■ Problem ■
Using the text below on Lyft's cost of revenue and CorePoint's outlook, please answer these questions.
(a) Which two main items make up cost of revenue?
(b) What range of EBITDA did CorePoint's outlook call for, and what was the consensus figure?
(c) In what month and year does CPLG transfer onto Wyndham's platform?

■ Text for analysis ■
>>>

In fact, cost of revenue is
really made up of two main items: Insurance costs and payment processing
charges. Payment processing is the merchant fees that credit cards charge. Insurance
costs include estimated losses and allocated lost adjustment expense on claims
that occurred in the quarter. It also includes changes to the insurance
reserves. These latter two items make up the bulk of COGS.
Lyft says in its S-1 that, “By
leveraging our data and technology, we are seeking to reduce cycle times,
improve settlement results, provide a better user experience, drive down our
cost of claims and have fewer accidents by drivers on our platform.”
Clearly, this would be great. But insurance is also one of the items that can be gamed in the future. By reserving less, Lyft and Uber and report higher earnings. This often happens in good times for banks, where they reserve less for bad loans to boots EPS until a recession hits and they realize they didn’t reserve enough.
Analysts typically are wrong in their expectations, but this could be something where they are especially wrong. If analysts think they can leverage COGS more than reality, the forward estimates people are baking in could be too high.
CorePoint had a nice run from my recent write-up in January, up 12.5%. Q4’18 earnings beat expectations too, reporting comparable RevPAR growth of 9.9% and adj. EBITDA was $30MM, 13% higher than street expectations.
However, the stock was taken to the woodshed on Friday (March 22) when the company’s outlook disappointed.
The company’s outlook called for $173MM to $184MM of EBITDA compared to $199MM by consensus (though only one analyst covers the stock, so hard to say there is much of a consensus). Like many others have announced, CPLG is cost inflation in its operating costs (e.g. payroll).
In addition, the company’s hurricane-impacted hotels would not be adding as much EBITDA as originally expected. The company previously said it lost $20MM of EBITDA from the hurricanes on these assets. Instead of getting the full EBITDA back, mgmt expects just $10MM of EBITDA. It also expects $7MM from re-positioned hotel portfolio, but expects pressure in its oil-related market (company’s largest state exposure is Texas).
This is clearly disappointing, but not sure its worth the 26% drop on Friday. Like anything, it is likely a mix of factors. Part of this could be spin dynamics. In other words, people decided to blow out of CPLG now because they didn’t want to hold the stub piece long-term anyway. Another piece is likely due to the recession fears that were re-ignited on Friday that led to the S&P being down 1.9% in one day (the worst day so far for 2019). Hotels do not do particularly well in downturns.
Silver Lining -> Strategic Opportunities
There were several silver linings that management highlighted on the call, overshadowed by the market’s focus on the 2019 EBITDA outlook.
First, there are several strategic priorities for 2019:
Improve Operating Performance
Clearly, the company is facing cost headwinds. Therefore, its strategic priority is to identify underperforming hotels that have revenue and cost synergies available
Benefit from Wyndham Relationship
CPLG transfers onto Wyndham’s platform in April 2019 and full integration will be complete in 1H’19.

<<<

■ Data under study ■
>>>

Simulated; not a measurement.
{"formula": "H2S", "space_group": "I4_1/acd", "property": "relaxed structure and formation energy", "method": {"name": "r²SCAN+rVV10", "program": "dft", "known_error": "On molecular and organic crystals with hydrogen in our tests, none with a Hubbard U, it put 14 formation energies 0.1 eV per atom below their measured enthalpies, and made volumes 5% too small, on average. Its competing phases and elements may have used any of our builds. Put on one zero, their energies agreed within 0.13 meV per atom in nine of ten, but about one magnetic run in fifty ended in another state."}, "notes": ["The hull is built from a list of measured and predicted phases of these elements, in the same method. Most of those were relaxed by a learned potential and then loosely by DFT, which in a few left the potential's cell as it was.", "The formation energy leaves out zero-point energy, which matters with so much hydrogen.", "The cohesive energy is relative to free atoms, and not to free molecules.", "In a crystal of molecules, the gap in r²SCAN+rVV10 was typically 35 to 45% narrower than by G₀W₀ in our tests."], "caution": "Some of these results are doubtful; see the notes after them.", "values": {"formation_energy_eV_per_atom": -0.134, "energy_above_hull_meV_per_atom": 41, "cohesive_energy_eV_per_atom": 2.72, "band_gap_eV": 3.52, "gap_is_direct": false, "least_direct_gap_eV": 3.65, "density_g_per_cm3": 1.2, "volume_Å3_per_atom": 15.67, "magnetic_order": "none", "dimensions_of_bonding": 0, "is_polar": false, "nearest_neighbours_Å": {"H–S": 1.34}, "neighbours": {"H": "1 S at 1.34 Å, facing 1 S at 2.98 Å (S–H···S 151°)", "S": "2 H at 1.34 Å (94° apart)"}, "lowest_mixture_of_other_formulas": [{"formula": "H3S2", "space_group": "P1", "share_of_atoms": 0.833, "formation_energy_eV_per_atom": -0.129, "structure_is_from": "Alexandria"}, {"formula": "H2", "space_group": "I4/mmm", "share_of_atoms": 0.167, "formation_energy_eV_per_atom": -0.004, "structure_is_from": "the Materials Project"}], "energy_above_that_mixture_meV_per_atom": -26}, "measured": ["Measured on H2S (phase not stated): density 1.217 g/cm³ (78 K).", "Measured on H2S (P42): volume 15.50 Å³/atom (diffraction)."], "structure": {"origin_choice": 2, "cell": {"a": 8.049, "c": 11.613}, "sites": [["H", "32g", 0.0192, -0.0091, 0.3344], ["S", "16e", 0.4053, 0, 0.25]], "relaxed_in": "r²SCAN+rVV10", "before_relaxation": {"source": "a calculated one from the Materials Project", "space_group": "I4_1/acd", "origin_choice": 2, "cell": {"a": 9.012, "c": 12.247}, "sites": [["H", "32g", 0.0773, 0.0323, 0.3261], ["S", "16e", 0.4741, 0, 0.25]]}}, "notes_on_the_results": {"notes": ["DFT reaches this structure both by itself and after a learned potential has taken the relaxation's first steps. No distortion of lower symmetry was looked for, except any that an order of spins or orbitals brings, so the crystal may be unstable against one.", "The crystal's relaxation moved far from the starting structure.", "The strongest bonds, judged by their lengths, form separate H₂S groups, and the shortest contact between those is H–H at 2.69 Å. Between atoms other than H it is S–S at 3.40 Å.", "The formation energy is relative to H₂ molecules and orthorhombic S₈.", "The crystal lies 41 meV per atom above another structure of this formula, one from the Materials Project in space group Pbcm. That structure has a formation energy of −0.175 eV per atom and 14.0 Å³ per atom, and is listed with 24 atoms in its primitive cell. It is made of separate H₂S molecules with the same bonds as the crystal's. On its own mesh of k-points, that structure's gap is 4.9 eV in r²SCAN+rVV10. The Materials Project or the COD lists a sample in that space group.", "No moments survive from a start with parallel spins.", "The band gap is indirect, from the zone-boundary point k = (0, 0, 1) to Γ. The least direct gap lies at Γ. Here k is in the reciprocal axes of the conventional cell."]}, "run_times": {"relaxation_and_ground_state": ["r²SCAN+rVV10 single point, 2 runs (24 atoms, 3×3×3 k-mesh, spin-polarised): 10 to 12 s each on 4 vCPUs (Intel Xeon).", "r²SCAN+rVV10 relaxation, 3 runs (24 atoms): from 5 s (3×3×3 k-mesh, 8 steps) to 11 s (16 k-points, 8 steps) on 16 vCPUs, summing to 26 s.", "r²SCAN+rVV10 relaxation (24 atoms, 16 k-points, 7 steps): 24 s on 4 vCPUs (Intel Xeon).", "r²SCAN+rVV10 single point with band energies, 2 runs (24 atoms, 3×3×3 k-mesh): 9 s (bands at 12 k-points) and 10 s (bands at 37 k-points) on 4 vCPUs (Intel Xeon).", "Together these used 11 vCPU-minutes."]}}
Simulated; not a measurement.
{"formula": "NdPS", "space_group": "Pnma", "property": "point defect", "of": {"defect": "Br on S's site", "site": ["S", "4c", 0.4844, 0.25, 0.6894]}, "method": {"name": "DD-RSH-CAM supercell at one k-point, with the atoms held where r²SCAN left them after a search in PBEsol, and corrected for its size", "program": "VASP 6.6.1, with our DFT code for the band gap and the permittivities, and pydefect 0.10.1 for the correction", "known_error": "Seventeen donors' levels were 0.19 eV from measured ones on average, but the six deeper than 0.1 eV were 0.4 off and the worst 1.7."}, "notes": ["Charges from +1 to −1 were calculated, in a supercell of 96 atoms whose images lie 11.2 Å apart. There, at one mean-value k-point, away from Γ, VASP relaxed eleven defect structures with PBEsol, and then, with r²SCAN, the best at each charge that the defect held. A relaxation stops, often at its first step in the second functional, once it is predicted to gain under 4 meV more in the first or 8 meV in the second, and that gain is counted. One that runs out of steps may have up to 50 meV left. The size correction (after Kumagai and Oba) uses a static permittivity of 15.6 to 17.6 by axis. Of two sites it is on the one that is lowest at a charge of +1, by 0.15 eV in PBEsol. Its other charges were started only there, and on another site its levels may differ.", "VASP then ran DD-RSH-CAM on two of the defect's structures and on the perfect cell, with the atoms held. Those are the states that were stable in r²SCAN or might become so, and the hybrid hasn't tested any other charge. The valence-band top is the perfect cell's highest level, moved by r²SCAN's step from its k-point to the true top, and the gap of 0.8 eV is DD-RSH-CAM's by our DFT code. The 4f electrons of Nd are held in the core, so any band edge, level or trapping that they would bring is left out. DD-RSH-CAM's share of exact exchange falls from 100% at short range to 10% at long range, which is the inverse of the crystal's electronic permittivity, and is half way between at 0.4 Å.", "Only the nearest neighbours are listed, so longer bonds may be left out.", "A shallow level's depth isn't the hybrid's own, since the model takes its mass and permittivity from the study in r²SCAN.", "The remaining notes are on the crystal's structure and ground state.", "Nd is calculated as trivalent, with its 4f electrons held in the core, so their moment and levels are left out. Its PAW file is pslibrary's, regenerated with an added f projector that was set by agreement with VASP."], "caution": "Some of these results are doubtful; see the notes after them.", "structure": {"cell": {"a": 5.586, "b": 5.517, "c": 17.196}, "sites": [["Nd", "4c", 0.0164, 0.25, 0.148], ["Nd", "4c", 0.483, 0.25, 0.8626], ["P", "8d", 0.1949, 0.5451, 0.9972], ["S", "4c", 0.0124, 0.25, 0.3175], ["S", "4c", 0.4844, 0.25, 0.6894]], "relaxed_in": "r²SCAN", "starting_structure": "a calculated one from the Materials Project"}, "values": {"host_band_gap_eV": 0.78, "stable_charges": [1, 0], "transition_levels": [{"charges": "+1/0", "above_valence_band_eV": 0.76, "below_conduction_band_eV": 0.02, "kind": "shallow donor"}]}, "ground_state": {"method": "r²SCAN", "program": "our DFT code", "energy_above_hull_meV_per_atom": 0, "magnetic_order_without_4f_moments": "none"}, "notes_on_the_results": {"notes": ["As the Fermi level rises through the gap, the defect's charge goes from +1 to 0. (+1/0) is shallow: no deeper state of its electron was found, and a hydrogen-like model with a calculated band mass of 0.32 free-electron masses binds it by roughly 0.016 eV. No negative state was found to be stable in the gap.", "Counting from the valence-band top, the study from r²SCAN's energies, in HSE06's gap of 0.8 eV, has (+1/0) shallow, about 0.016 eV from the conduction-band bottom by a hydrogen-like model.", "At a charge of +1, it has 5 Nd at 2.97 to 3.13 Å and 4 S at 3.43 to 3.46 Å, where S had 5 Nd at 2.85 to 2.98 Å and 4 S at 3.49 to 3.53 Å.", "In DD-RSH-CAM some of the charge is in a band at a charge of 0, so that state is left out.", "At a charge of −1 the extra electrons spread widely from each of the search's usual starting structures that settled in PBEsol, whose conduction band lies too low. So four distorted starting structures were relaxed again at a k-point where that band lies 0.51 eV higher. None gave a settled structure with those electrons localised in the gap. A DX centre isn't ruled out.", "These further numbers aren't settled. A state at a charge of 0 isn't counted, since some of the charge is in a band. If it is counted, then by DD-RSH-CAM's own states, at +1 and 0, (+1/0) lies 0.13 eV inside the conduction band. The energy of so spread an electron depends on the cell. At its one k-point, the perfect crystal's lowest empty level lies 0.42 eV above the conduction-band bottom, and the electron gains up to 0.14 eV by exchange with itself.", "The remaining notes are on the crystal's structure and ground state.", "Learned potentials relaxed some other structures of this formula and put them higher, and DFT didn't calculate them, so one may still be lower.", "In r²SCAN, a gap as narrow as this crystal's is often half the real one, or less."]}, "run_times": {"this_property": ["Our DFT code, r²SCAN DFPT permittivity and Born charges with their ground state (24 atoms, 50 k-points, 6×6×6 k-mesh for the field's response in a reduced basis): 6.4 min on 16 vCPUs (AMD EPYC).", "Our DFT code, RPA@r²SCAN dielectric matrix at one q-point with its ground state (24 atoms, 2 k-points, 2,210 empty bands, 100 eV screening cutoff): 2.5 min on 16 vCPUs (Intel Xeon).", "Our DFT code, DD-RSH-CAM single point (24 atoms, 36 k-points): 7.2 min on 32 vCPUs (Intel Xeon).", "Our DFT code, DD-RSH-CAM's screened stand-in single point with band energies (24 atoms, 36 k-points, bands at 5 k-points): 5.8 min on 32 vCPUs (AMD EPYC).", "Our DFT code, r²SCAN single point (24 atoms, 18 k-points): 12 s on 4 vCPUs (AMD EPYC).", "Our DFT code, HSE06 single point with band energies (24 atoms, 36 k-points, bands at 5 k-points): 7.1 min on 32 vCPUs (AMD EPYC).", "Our DFT code, r²SCAN single point with band energies (24 atoms, 36 k-points, bands at 4 k-points): 25 s on 4 vCPUs (AMD EPYC).", "Our DFT code, r²SCAN DFPT Γ-point phonons, permittivity and Born charges with their ground state (24 atoms, 50 k-points, 6×6×6 k-mesh for the field's response in a reduced basis): 22 min on 16 vCPUs (AMD EPYC).", "pydefect, finite-size charge corrections, 19 runs: 2 to 4 s each on 4 vCPUs (AMD EPYC), summing to 47 s.", "Its runs, timed or not, include those on the perfect crystal, and the semilocal search for the defect's structures."]}}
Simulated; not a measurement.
{"formula": "LaGa3(BO3)4", "space_group": "R32", "property": "Raman spectrum", "method": {"name": "harmonic modes at Γ, from force constants, Born charges and Raman tensors by perturbation theory in r²SCAN, with Placzek's formula for a powder's areas at 532 nm and 300 K, off resonance", "program": "The DFT code, with our own scripts for the modes, their symmetries and their areas", "known_error": "In our tests on 40 insulators, half of 110 measured Raman lines were met within 1.4%, and nine in ten within 7%; the line of largest area was the one that is measured strongest in 8 of 10 crystals (whose spectra we took from memory), and no efficiency was set against a measured one."}, "notes": ["Strongest means of largest area. Widths aren't calculated, and a narrow line may stand taller.", "Only a few kinds of bond are examined in naming a mode's motion, so it may also stretch others.", "Stability away from Γ wasn't calculated.", "The remaining notes are on the crystal's structure and ground state.", "The gap in r²SCAN is typically 20 to 30% too narrow, by our tests."], "caution": "Some of these results are doubtful; see the notes after them.", "structure": {"cell": {"a": 9.532, "c": 7.557}, "sites": [["La", "3a", 0, 0, 0], ["Ga", "9d", 0.553, 0, 0], ["B", "3b", 0, 0, 0.5], ["B", "9e", 0.4433, 0, 0.5], ["O", "9e", 0.5891, 0, 0.5], ["O", "9e", 0.8544, 0, 0.5], ["O", "18f", 0.0289, 0.2179, 0.1903]], "relaxed_in": "r²SCAN", "starting_structure": "a calculated one from the Alexandria database"}, "values": {"lines_allowed_by_symmetry": 26, "strongest_line_cm-1": 374, "strongest_line_percent_of_area": 13, "strongest_line_efficiency_1e-9_per_cm_per_sr": 6.9, "total_efficiency_1e-9_per_cm_per_sr": 51, "lines": [{"frequency_cm-1": 88, "symmetry": "E", "area_percent_of_strongest": 7, "kinetic_energy_and_motion": "La 56%, O 21%, Ga 21%"}, {"frequency_cm-1": 159, "symmetry": "E", "area_percent_of_strongest": 72, "kinetic_energy_and_motion": "Ga 55%, O 36%"}, {"frequency_cm-1": 180, "symmetry": "A1", "area_percent_of_strongest": 6, "kinetic_energy_and_motion": "Ga 66%, O 26%"}, {"frequency_cm-1": 197, "symmetry": "E", "area_percent_of_strongest": 24, "kinetic_energy_and_motion": "O 63%, Ga 29%"}, {"frequency_cm-1": 230, "symmetry": "E", "area_percent_of_strongest": 13, "kinetic_energy_and_motion": "Ga 55%, O 35%"}, {"frequency_cm-1": 254, "symmetry": "E", "area_percent_of_strongest": 35, "kinetic_energy_and_motion": "O 68%, Ga 27%"}, {"frequency_cm-1": 274, "symmetry": "E", "area_percent_of_strongest": 31, "kinetic_energy_and_motion": "O 72%, Ga 25%"}, {"frequency_cm-1": 287, "symmetry": "A1", "area_percent_of_strongest": 2, "kinetic_energy_and_motion": "O 75%, Ga 24%"}, {"frequency_cm-1": 329, "symmetry": "E", "area_percent_of_strongest": 58, "kinetic_energy_and_motion": "O 78%"}, {"frequency_cm-1": 374, "symmetry": "E", "area_percent_of_strongest": 100, "kinetic_energy_and_motion": "O 85%"}, {"frequency_cm-1": 389, "symmetry": "E", "area_percent_of_strongest": 15, "kinetic_energy_and_motion": "O 80%; stretches Ga–O"}, {"frequency_cm-1": 403, "symmetry": "E", "area_percent_of_strongest": 74, "kinetic_energy_and_motion": "O 69%, B 18%; stretches Ga–O"}, {"frequency_cm-1": 459, "symmetry": "E", "area_percent_of_strongest": 38, "kinetic_energy_and_motion": "O 80%; stretches Ga–O"}, {"frequency_cm-1": 485, "symmetry": "A1", "area_percent_of_strongest": 2, "kinetic_energy_and_motion": "O 78%; stretches Ga–O"}, {"frequency_cm-1": 591, "symmetry": "E", "area_percent_of_strongest": 35, "kinetic_energy_and_motion": "O 91%; bends BO₃ groups"}, {"frequency_cm-1": 639, "symmetry": "E", "area_percent_of_strongest": "<1", "kinetic_energy_and_motion": "O 87%; bends BO₃ groups"}, {"frequency_cm-1": 652, "symmetry": "A1", "area_percent_of_strongest": 14, "kinetic_energy_and_motion": "O 95%; bends BO₃ groups"}, {"frequency_cm-1": 674, "symmetry": "E", "area_percent_of_strongest": 2, "kinetic_energy_and_motion": "O 80%, B 20%; bends BO₃ groups"}, {"frequency_cm-1": 743, "symmetry": "E", "area_percent_of_strongest": 63, "kinetic_energy_and_motion": "B 60%, O 39%; bends BO₃ groups"}, {"frequency_cm-1": 940, "symmetry": "A1", "area_percent_of_strongest": "<1", "kinetic_energy_and_motion": "O 99%; stretches B–O symmetrically"}, {"frequency_cm-1": 973, "symmetry": "E", "area_percent_of_strongest": 3, "kinetic_energy_and_motion": "O 97%; stretches B–O symmetrically"}, {"frequency_cm-1": 1004, "symmetry": "A1", "area_percent_of_strongest": 36, "kinetic_energy_and_motion": "O 100%; stretches B–O symmetrically"}, {"frequency_cm-1": 1204, "symmetry": "E", "area_percent_of_strongest": 12, "kinetic_energy_and_motion": "B 74%, O 26%; stretches B–O antisymmetrically"}, {"frequency_cm-1": 1235, "symmetry": "E", "area_percent_of_strongest": 40, "kinetic_energy_and_motion": "B 69%, O 31%; stretches B–O antisymmetrically"}, {"frequency_cm-1": 1243, "symmetry": "A1", "area_percent_of_strongest": 7, "kinetic_energy_and_motion": "B 72%, O 27%; stretches B–O antisymmetrically"}, {"frequency_cm-1": 1345, "symmetry": "E", "area_percent_of_strongest": 51, "kinetic_energy_and_motion": "B 73%, O 27%; stretches B–O antisymmetrically"}], "optical_modes_by_where_symmetry_allows_them": {"Raman": "7A1", "infrared": "12A2", "Raman and infrared": "19E"}, "mean_electronic_permittivity": 3.4}, "ground_state": {"method": "r²SCAN", "program": "dft", "energy_above_hull_meV_per_atom": 12, "magnetic_order": "none"}, "notes_on_the_results": {"notes": ["The line at 403 cm⁻¹ is 74% as strong as the strongest, so the calculation's error could make them change places.", "For the three strongest lines, the sites with at least 15% of the kinetic energy are: O3 (34%), O1 (27%) and O2 (24%) in the E line at 374 cm⁻¹; O3 (34%), O1 (33%) and B2 (18%) in the E line at 403 cm⁻¹; Ga (55%) and O3 (23%) in the E line at 159 cm⁻¹. An element's sites are numbered in the structure's order.", "The lowest frequency is too near zero to tell whether the crystal would distort, since for such a vibration a real one under 20 cm⁻¹ can't be told from an imaginary one.", "The polar mode at 17 cm⁻¹ is so soft that a small error in the forces would move it far.", "Polar modes are given at their transverse frequencies, with only the Raman area that is scattered within about 15 cm⁻¹ of those. Their longitudinal and oblique waves scatter at other frequencies, up to 1446 cm⁻¹, and are left out of the lines, the total and the shares."]}, "run_times": {"this_property": ["r²SCAN DFPT Γ-point phonons, permittivity and Born charges with their ground state (20 atoms, 54 k-points, further k-points of its own for the field's response): 39 s on 16 vCPUs (AMD EPYC).", "r²SCAN DFPT Raman tensors and χ⁽²⁾ with their ground state (20 atoms, 3×3×3 k-mesh, further k-points of its own for the field's response): 33 s on 16 vCPUs (AMD EPYC).", "Together these used 19 vCPU-minutes."]}}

<<<

■ Solution below ■
(a) Insurance costs and payment processing charges.
(b) The outlook called for $173MM to $184MM of EBITDA, and consensus was $199MM.
(c) April 2019.